In her remarks, Sanders argued for the benefits of finding a deeper relationship between sports and religion than "seeing players kneeling down in the end zone, thanking some supreme being" for a touchdown.
Such displays make her uncomfortable, she said. In addition to limiting our understanding of the connection between sports and religion, they create the potential to marginalize athletes who are nonreligious or practitioners of religious outside the mainstream, she said.
It's not possible for her to say that sports are "simply and only a game," she said. Sanders likened the primacy of sports in contemporary culture to the central position religion held in the pre-modern age. Both sports and religion are linked to the deep human need for play, she added.
The word "sport" is related to "disport," which means to divert one's self, she said. In ancient and medieval times, virtually all diversion available to human beings—including art and music—came by way of religion, she said. The Olympic games of antiquity were part of a religious festival, she added.
Before the modern age, religion supplied three things: a welcome diversion from daily life, a model of coherence and clarity, and heroic examples to admire and emulate, she said. "Cultures have always had a need to make life make sense for those of us who lead it."
After the Industrial Revolution, things became a little more confusing, Sanders said. Humans found themselves "at the mercy of social and political hurricanes that we couldn't escape or control or understand—and we're still in that space today," she said.
Sports became a way for people to bring back some coherence into their lives and "serve a nuanced sense of a religious or spiritual function, she said. "It's not that you get religion by being an athlete or a sports enthusiast, but in a sense, sport is almost a natural religion in and of itself."
Just as she approaches her religious vocation with skepticism, she is committed to the thoughtful critique of the culture of sports. "As much as I love it, I have some concerns about what is going on," she said, listing among its ills the way that sports are played in middle and high schools and the current scandal about performance-enhancing drugs.
"What's gone wrong with sports? Guess what?" Sanders said. Thousands of years ago, "the same thing was true: The root of many evils is greed."
Along with notions of freedom, the symbolism connected with sports often has been based on subjugation, power and dominance, one discussion participant pointed out: "In just as many terms as one can speak glowingly about sport, you can criticize it as profoundly corrupt."
Fear and anger dominated her high school track meets, an undergraduate student added. "Most athletes at least on the high school level do it out of a sense of fear," she said. "Coaches get very worked up and angry. There isn't a sense of trying to transcend a situation or have it be an expression of your integrity as a human. It's more about getting results."
Sanders agreed with those assertions and pointed to the work of the Stanford-based Positive Coaching Alliance, which works with coaches, parents and sports organizations to transform the "win-at-all-costs" sports culture.
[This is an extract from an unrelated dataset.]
# A fitted model's guesses for known or invented materials (not calculations)

ML-r²SCAN run on Ir16Ag3CoGa9Sr6 in I4mm finished: Im ε_inter at ħω = 2 eV = 18.2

"I'm not sure any one of us can solve the problem of the unraveling of sports," Sanders said. "For me, it's about retrieval, restoration and renewal. I want to keep engaging in conversation about the deeper sense of sport. Part of the human condition is still the need for celebration and the need for play."
Ethics@Noon is a weekly discussion series sponsored by the McCoy Program in Ethics in Society. On May 13, Van Harvey, the George Edwin Burnell Professor of Religious Studies, Emeritus, will speak on "The Ethics of Religious Belief." On May 20, Tom Ehrlich, senior scholar at the Carnegie Foundation for the Advancement of Teaching, will talk about "Political Bias in Undergraduate Education." The brown-bag discussions are held from noon to 1 p.m. in Room 101K in Building 100.